I love hearing her call powerful people out.  Perhaps you do, as well. Perhaps we can all take courage in our history as Christians when we follow in their path and remind our own leaders to stop “blathering away in unbridled vanity;” to stop being fearful babies. I believe this is a gift she offers us but, even as a Saint, she is not perfect. She will advocate for the Crusades, one of the most vile moments in Christian history. She, in a sense, does this to draw the waring practices of European leaders away from one another and to focus together on a new mission of Jerusalem under Christian rule. It’s an ugly vision (at least for us today) and I think it is a sign of how deep the violence seeps into us when it is all around us. She also has a theology that is hard on the body; her body in particular. Ascesticism is not new in the 14th century and I believe her practices are the culmination of a theology that emerges with the Church fathers about 1000 years before her birth; a theology that struggles with the body and sees the spirit as not only separate, but preferred. This drive to control the body (or even punish rather than celebrate it) means that her zeal for fasting will lead to starving herself; at some points in her life only eating communion. She will whip herself, sometimes even with chains. These are not practices I can understand or encourage. I think they speak to the harsh world in which folks are living - where life is often bleak and life has little value. So like all humans, there are gifts and there are learnings that teach us a lesson for our time even if we do not follow it exactly. We can take her deep faith, her commitment to justice, her courage to call for the truth and even her bright smile, but we don’t have to hold people as perfect, even Saints. We can love her fire and leave her theology of “Holy Hatred” of her self behind. 


I leave you with this final invitation to her voice. It is a bit modified quote that I think we can understand her hopes of what reform of self and the world might mean for us today. “When people overcome their own ego and they rejoice over every kind of person they meet, varieties please them better than the uniformity of the sort of people who would all go the same way. And God’s greatness is much more readily visible this way.” 

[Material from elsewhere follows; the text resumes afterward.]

# Machine-learning estimates for possibly hypothetical materials (not simulated directly)

Crystal & Symmetry & Theory & Estimated band gap [eV] \\
\hline
W5VRu6 & Immm & ML-DFT (r2SCAN) & 0.00 \\
Cu$_3$SnO$_5$ & P2$_1$/c, No. 14 & ML-r2SCAN+rVV10 & 0.71 \\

May we have the courage to speak up, to not listen to the world when it tries to put us in our place, and may we have the relentless fire of God’s great love sparked within when we need it most. May it be so. Amen. 


P.S. Interested in reading more? Well, you can Google her, the Black Death, and you may love God’s Gentle Rebels by Christian Feldmann. There are history text books that have a bit of footnotes and at least give a sense of the context, but Feldmann is a good story teller and fun to read. Thanks to Rev. Dr. Jane Florence for introducing me to her [Catherine of Siena] and even once comparing me to her, though I would never cut my hair.